I'm sure by now many of you have seen the Rachel Maddow Piece on Wednesday that focuses most of its attention on pressuring the White House, also bringing two more faces to the DADT repeal movement (John, Katie: Welcome. You have no idea what you're in for).
Though of course Rachel brought up That Thing Which We Don't Talk About, which is whether Obama should do an executive order halting discharges, and if so, when.
So let's talk about it.
First, context: what would an executive order mean?
Well, before Legislative Repeal TM, it would use vague 'stop-loss' legislation to halt discharges, maybe. Know that stop-loss is a very bad phrase in the defense community due to repeat deployments and the associated stress on psyche and families that are implied with the concept. Using it to stop discharges is shady and will be unpopular outside the progressive community and in the defense community.

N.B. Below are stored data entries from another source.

First-principles data

marcasite LiO2
functional: HSE06 hybrid DFT
formation energy: -0.9 eV/atom

Mg2SnF6 (space group P-31m)
functional: r2SCAN meta-GGA
bulk modulus: 75 GPa

Ti2Pb (space group P63/mmc), (0001) surface
functional: r2SCAN meta-GGA
surface energy: 1.3 J/m2

Ag3F8 (space group P21/c)
functional: r2SCAN meta-GGA
calculated band gap: 0.1 eV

DFT results

SnS2 (R-3m)
functional: r2SCAN+D3(BJ)
volume: 23.0 Å³/atom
Calculated properties

Calculations on Al₄P₃As in #38 with DFT (PBE) yield a cell volume per atom of 21.5 A^3/atom.
Calculations on titanium(III) nitride with DFT (PBEsol) yield an electronic density of states near the Fermi level (within about 0.2 eV) of 0.401 states/eV per atom and a mean Fermi speed of 7.365 10⁵ m/s.
Calculations on delta-tantalum(III) nitride with LAK yield a mean Fermi speed of 10.29 10⁵ m/s.
Calculations on IrCu₂Al in #160 (P = 2.5 GPa) with r2SCAN meta-GGA yield a dilatation ΔV/V of -1.224 %.
With DFT-LDA, we obtain for GeZrCSn in P3m1 a cell volume per atom of 19.7 A^3/atom.
Calculations on CdZnGa₄O₈ in #216 (-3.6% equibiaxial strain in (110), other strain components zero) with DFT-LDA yield an effective mass of electrons of 0.25 mₑ.
Calculations on MoRu in #187 (-0.8% (0001) biaxial strain) with DFT (PBEsol) yield a lowest Γ-point phonon frequency excluding acoustic modes (imaginary reported as negative) of 142.1 1/cm.
Calculations on 4H-carborundum (under uniaxial strain of +2.4% in the [11̄00] direction, other dimensions fixed) with PBE+D3 yield a strain energy of 9.129 meV per atom and a stress along the uniaxial loading direction (positive for tension) of 11.54 GPa.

Q: What does r²SCAN give for Hf on Si's site next to P on Si's site in α-quartz SiO2 (space group P3221) (charge +1, C1 symmetry, atom: the defect's P, with 4 O as neighbours)?
A: The Einstein frequency along the stiffest axis (all other atoms fixed) is 792 1/cm, the single-atom vibrational frequency along the axis of intermediate stiffness with all other atoms frozen is 753 1/cm and the lowest principal Einstein frequency of the atom with the rest of the lattice held fixed is 743 1/cm.

Q: What does optB88-vdW//rev-vdW-DF2 give for the reaction Ru(dmbd)(CO)3* → Ru(CO)3* + dmbd* on Ru/Si-terminated CsCl-type RuSi(110) (dmbd: 2,3-dimethylbutadiene) (remark: this method puts whole depositions too far uphill)?
A: The energy change of the surface reaction, each species adsorbed on its own is -1.61 eV.

Q: What does r2SCAN+rVV10 give for one Pt atom on free-standing single-layer trigonal-prismatic (1H) MoS2 with one top-face S vacancy, at 6% biaxial tensile strain (at the top of the penetration barrier)?
A: The sheet distortion energy (E_dist) is 2.07 eV.

Q: What does HISS + one-dimensional multiphonon theory with HSE06 coupling give for the C_i defect in corundum (Al2O3) (spin-polarized, total moment 0 μB at charge state +4 and 1 μB at charge state +3, not the lowest-energy structure but a metastable one at charge state +4) (remark: the same atoms are lower as another defect; an unsure charge correction; the repulsion is overstated; such values missed their lab check badly, and real capture can be far faster)?
A: The hole-capture cross section of the +3 charge state at room temperature, direct multiphonon process is 4.1e-23 cm².

Task: estimate the RPBE ΔSCF on r2SCAN+rVV10 geometries result for a C atom (bonded to 3 H and N; C-N 1.35 Å; one of 2 alike) of intact adsorbed ZrCp(NMe2)3 on (2×2) phase of fcc-site O on Ir(111) at 1/4 ML coverage (coverage = 0.98/nm2) (remark: not checked against measurements).
Answer: ΔEB(C 1s) relative to C bound to 3 H and N in CpZr(NMe2)3 vapor, vacuum-referenced by adding the adsorbate-free surface's work function -0.72 eV

Task: estimate the r2SCAN+rVV10 result for polar orthorhombic (Pca21) ZrO2 with Mg on 3.12% of the cation sites and compensating vacancies on 1.56% of the O sites (clamped to the polar phase's (111) plane at +2% biaxial strain, in its own lowest orientation, one quasi-random Zr31MgO63 cell) (remark: not checked against measurements).
Answer: total energy relative to the ferroelectric orthorhombic (Pca2_1) film 0.0 meV per formula unit

Task: estimate the r2SCAN+rVV10 result for a pseudomorphic Zn overlayer on W(110) (1 ML thick).
Answer: work function 4.52 eV, nearest-neighbour distance between first-layer atoms and substrate W atoms 2.67 angstrom, Bader charge per atom in the first layer -0.06 e and layer-resolved Hirshfeld spin moment per atom of the top layer, absolute value 0.00 μB

Task: estimate the r2SCAN-D4/SMD//B3LYP-D4 result for the wet chemical oxidation of the Si-Si bond of SiH2(SiH3)-SiH3 (Si cluster model) with aqueous H2O2 (1 M etchant, +3 explicit H2O, multi-step oxidation) (remark: this method missed its lab check).
Answer: Gibbs energy of activation at 25 °C taken as the largest increase from the reactants or any preceding minimum 95.1 kJ/mol and log10 of the reaction rate per bond in 1/s from the Eyring equation at 25 °C with 1 M etchant -3.9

More importantly, an executive order would very loudly buck the Pentagon review process in place. Like it or not, the legislation that is our only chance of Congressional repeal this year specifically is designed to allow the Pentagon working group's review to complete in December before any sort of implementation plan can be introduced. As it has been repeatedly stated the review is not about 'if' but 'when,' some see that as no big deal. We're going to end discharges anyway, right? Why not right now?

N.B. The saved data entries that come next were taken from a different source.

Computed values

According to r²SCAN, FeVTi2 (110) (P4/mmm) (t_film = 8.3 Å) has a DOS near E_F (about ±0.2 eV) of 0.989 states/eV per atom.
At the GAM level, CoSc2SiGe (010) (C2/m) (t_film = 5.9 Å) shows a DOS near E_F (about ±0.2 eV) of 0.926 states/eV per atom.
According to HISS+SOC, In3Pt2Y2 (C2/m) has a DOS near E_F (about ±0.2 eV) of 0.551 states/eV per atom.
At the PBEsol level, ZnCaSi (11-20) (P63/mmc) (t_film = 6.3 Å) shows a DOS near E_F (about ±0.2 eV) of 0.631 states/eV per atom.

{"compound": "As3 Ga5 N2", "space_group": "No. 160", "method": "r2SCAN", "lowest zone-centre optic mode frequency (negative when imaginary) [1/cm]": 48.92}
{"compound": "Rh2PdAuNi4Ge4", "space_group": "I4mm", "system": "-0.8% biaxial strain in the (001) plane", "method": "HSEsol", "volume per atom [Å³/atom]": 12.8}
{"compound": "MoNiSi2", "space_group": "Cm", "method": "PBEsol", "volume per atom [Å³/atom]": 12.7}
{"compound": "Ag1 Au1 Sc1", "space_group": "No. 107", "method": "BEEF-vdW", "near-Fermi-level density of states (DOS, window half-width ≈ 0.2 eV) [states/eV per atom]": 0.408, "⟨vF⟩ [10⁵ m/s]": 5.158}
{"compound": "Ni4 Sn1 Y1", "space_group": "No. 65", "method": "HISS", "near-Fermi-level density of states (DOS, window half-width ≈ 0.2 eV) [states/eV per atom]": 0.460}
{"compound": "TiMoGeC3", "space_group": "P3m1", "method": "r2SCAN", "volume per atom [Å³/atom]": 12.6}
{"compound": "Ca2 S2 Se2 Sn1", "space_group": "No. 55", "method": "vdW-DF-cx", "volume per atom [Å³/atom]": 24.0}
{"compound": "B4 Sc1 Ti2", "space_group": "No. 71", "method": "HSE06", "volume per atom [Å³/atom]": 10.2}
{"compound": "Co3 Y2 Zn1", "space_group": "No. 166", "method": "PBEsol", "crystal density [g/cm3]": 7.652, "avg. NN distance rNN [angstrom]": 2.647, "a-axis length [angstrom]": 5.103, "c [angstrom]": 12.12, "mean bond length between the Co site and its 6 nearest neighbours [angstrom]": 2.534}
{"compound": "Li2CdI4", "space_group": "P-42m", "system": "+2.4% biaxial strain in the (001) plane, other dimensions held", "method": "r2SCAN", "remark": "without LO-TO splitting", "highest phonon wavenumber at q = 0 (without LO–TO splitting) [1/cm]": 279}
{"compound": "As1 Ga3 In1 P1 Sb2", "space_group": "No. 25", "system": "-2% [001] uniaxial strain", "method": "r2SCAN", "energy difference ΔE with respect to the unstrained lattice [meV atom⁻¹]": 2.232, "σ_uniaxial (tensile > 0) [GPa]": -1.324}
{"compound": "Mg3 P2", "space_group": "No. 164", "method": "PET-OMAD-S (machine-learned potential)", "arithmetic mean of the Voigt and Reuss shear moduli [GPa]": 27.83, "isotropic Young's modulus in the Voigt–Reuss–Hill (VRH) scheme [GPa]": 72.60, "elastic stiffness constant C11 [GPa]": 113.1, "elastic stiffness constant C12 [GPa]": 52.64, "elastic stiffness constant C13 [GPa]": 33.70, "elastic stiffness constant C33 [GPa]": 95.97}
{"compound": "ordered Zr2Ge0.5Si0.5", "space_group": "No. 97", "system": "-4.5% isotropic strain within the (100) plane", "method": "r2SCAN", "near-Fermi-level density of states (DOS, window half-width ≈ 0.2 eV) [states/eV per atom]": 0.415, "energy difference ΔE with respect to the unstrained lattice [meV atom⁻¹]": 74.13, "mean in-plane stress (negative in compression) [GPa]": -14.17}
{"compound": "In1 Mg1 Ni2", "space_group": "No. 123", "method": "PET-OMat-S (machine-learned potential)", "bulk modulus B0 [GPa]": 107}
{"compound": "galena (PbS)", "space_group": "Fm-3m", "method": "DD-RSH-CAM", "theoretical bandgap [eV]": 0.77, "expt.": "band gap 0.41 eV (direct)"}
{"compound": "Cd1 S3 Zn2", "space_group": "No. 119", "system": "+2.25% isotropic strain within the (001) plane", "method": "LDA", "hole effective mass (harmonic mean over directions) [m_0]": 0.322, "energy difference ΔE with respect to the unstrained lattice [meV atom⁻¹]": 5.035, "mean in-plane stress (negative in compression) [GPa]": 1.700}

But it's important to consider that the review also allows the Pentagon to create an implementation plan - at least in the eyes of many of our more centrist supporters. An executive order would stop discharges without that 'plan,' which would strip away at least a few supporters of the bill as it stands, particularly as the method will be viewed by many as shady. Legislative repeal could very well be put in jeopardy, when we could knock out this very necessary piece in just a few months.
Now, ok. Let's say we get through Congress, and the President doesn't veto the defense bill over alternate engines or allocation of troops to the border. Or whatever else is thrown in there by showboating politicians looking to derail DADT,
Assuming the bill is signed in October, we have mid-terms in November to get ready for, and the completion of the review in December, so we probably won't see an executive order before then. January, following the winter recess, review is complete, and now implementation is waiting on the President, C/JCS, and SecDef to sign and pass on to Congress to review for 60 days. An executive order at this point, while not rife with the same political intricacies of Congress, would still be the President saying "I don't have confidence in this process set up by legislation I said I supported." And because implementation has not gone forward, halting discharges would still rest on stop-loss legislation.
So we wait until the 60 days are over. Now a plan is in place, and it's up to the Pentagon to implement the plan. The Executive Order at this point is very different than before. With DADT off the books, it is again within the President's power to end discharges absolutely, plan be damned. And if the Pentagon is taking too long to implement open service, this is definitely a tool that could speed up the process.
Executive order right now- probably unwise, as it could jeopardize legislative repeal, which may or may not cause more discharges in the long-term than simply wading through the existing process;
Executive order immediately after signing the bill - possible, but not likely given the language of the legislation;
Executive order next year - hopefully won't be necessary if the Pentagon is moving quickly enough to implement open service.
In super-short summary:
This is really complex, folks, and, whatever your stance, an executive order to halt discharges would not occur in a vacuum.
Anyway, would love to hear your thoughts on this.